Step 0: Prepare the library spectra

Suppose you have a lot of spectra and want to build library based on them, you need to format them like this:

import numpy as np
# For each spectral library, it is a list consisting of multiple dictionaries of MS2 spectra.

# For each spectrum, 'precursor_mz' and 'peaks' are necessary.
# 'precursor_mz' should be a float, and 'peaks' should be a 2D np.ndarray like np.ndarray([[m/z, intensity], [m/z, intensity], [m/z, intensity]...], dtype=np.float32).


spectra_1_for_library = [{
    "id": "Demo spectrum 1",
    "precursor_mz": 150.0,
    "peaks": np.array([[100.0, 1.0], [101.0, 1.0], [103.0, 1.0]], dtype=np.float32),
}, {
    "id": "Demo spectrum 2",
    "precursor_mz": 200.0,
    "peaks": np.array([[100.0, 1.0], [101.0, 1.0], [102.0, 1.0]], dtype=np.float32),
    "metadata": "ABC"
}, {
    "id": "Demo spectrum 3",
    "precursor_mz": 250.0,
    "peaks": np.array([[200.0, 1.0], [101.0, 1.0], [202.0, 1.0]], dtype=np.float32),
    "XXX": "YYY",
}, {
    "precursor_mz": 350.0,
    "peaks": np.array([[100.0, 1.0], [101.0, 1.0], [302.0, 1.0]], dtype=np.float32),
},
    ]

spectra_2_for_library ... # Similar to spectra_1_for_library
spectra_3_for_library ... # Similar to spectra_1_for_library

The keys precursor_mz and peaks are necessary for this format. Other keys are optional and are considered as metadata of the spectrum, helping the identification.

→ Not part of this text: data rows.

Relaxed structures: Fm-3m MgSe(100) on Pnma Ba3GeO(010)

4 cells of MgSe(100) on 1 of Ba3GeO(010), with [01-1] along [001]; the film is strained by −1.6% and −2.6% in the plane and +1.4% along its normal. The learned potential PET-MAD placed the film on the substrate, for up to three pairs of terminations. DFT then relaxed up to 6 Å on each side of the interface, with the rest of the substrate held and the rest of the film rigid, and the same atoms of each slab alone.

The strained slab of Fm-3m MgSe(100) alone (28 Mg and 28 Se atoms), relaxed in r2SCAN+rVV10:
56
Lattice="7.5074 0 0 0 7.5859 0 0 0 30.24" pbc="T T F"
Se 1.228 1.816 6.723
Se 4.982 1.815 6.723
Se 1.228 5.608 6.723
Se 4.982 5.609 6.723
Mg 3.105 3.712 6.978
Mg 6.859 3.712 6.979
Mg 3.105 7.505 6.979
Mg 6.859 7.505 6.978
Mg 1.228 1.816 9.514
Mg 4.982 1.816 9.515
Mg 1.228 5.609 9.515
Mg 4.982 5.609 9.514
Se 3.105 3.712 9.618
Se 6.859 3.712 9.618
Se 3.105 7.505 9.618
Se 6.859 7.505 9.618
Se 1.23 1.817 12.356
Se 4.984 1.817 12.356
Mg 3.107 3.713 12.356
Mg 6.86 3.713 12.356
Se 1.23 5.61 12.356
Se 4.984 5.61 12.356
Mg 3.107 7.506 12.356
Mg 6.86 7.506 12.356
Mg 1.23 1.817 15.12
Mg 4.984 1.817 15.12
Se 3.107 3.713 15.12
Se 6.86 3.713 15.12
Mg 1.23 5.61 15.12
Mg 4.984 5.61 15.12
Se 3.107 7.506 15.12
Se 6.86 7.506 15.12
Se 1.23 1.817 17.885
Se 4.984 1.817 17.885
Mg 3.107 3.713 17.885
Mg 6.86 3.713 17.885
Se 1.23 5.61 17.885
Se 4.984 5.61 17.885
Mg 3.107 7.506 17.885
Mg 6.86 7.506 17.885
Se 3.106 3.711 20.606
Se 6.86 3.711 20.606
Se 3.106 7.503 20.606
Se 6.86 7.503 20.606
Mg 1.23 1.817 20.725
Mg 4.984 1.817 20.725
Mg 1.23 5.609 20.725
Mg 4.984 5.609 20.725
Mg 3.103 3.711 23.258
Mg 6.857 3.711 23.258
Mg 3.103 7.504 23.258
Mg 6.857 7.504 23.258
Se 1.228 1.813 23.489
Se 4.981 1.813 23.489
Se 1.228 5.606 23.489
Se 4.981 5.606 23.489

Then you can have your spectra lists to be added into the library.

Step 1: Perform updates

Initial construction

Suppose that you want to construct an index with spectra_1_for_library at first:

# Firstly, import DynamicEntropySearch.
from ms_entropy import DynamicEntropySearch

# Secondly, assign the path for your library.
entropy_search=DynamicEntropySearch(
        path_data=path_of_your_library,
        max_ms2_tolerance_in_da=0.024, # Maximum MS/MS tolerance (in Daltons) used during spectrum search.
        extend_fold=3, # Expansion factor for preallocated storage in each m/z block. Determines ``reserved_len = data_len * extend_fold``.
        mass_per_block=0.05, # m/z step size for creating the index blocks.
        num_per_group=100_000_000, # Number of spectra assigned to each group.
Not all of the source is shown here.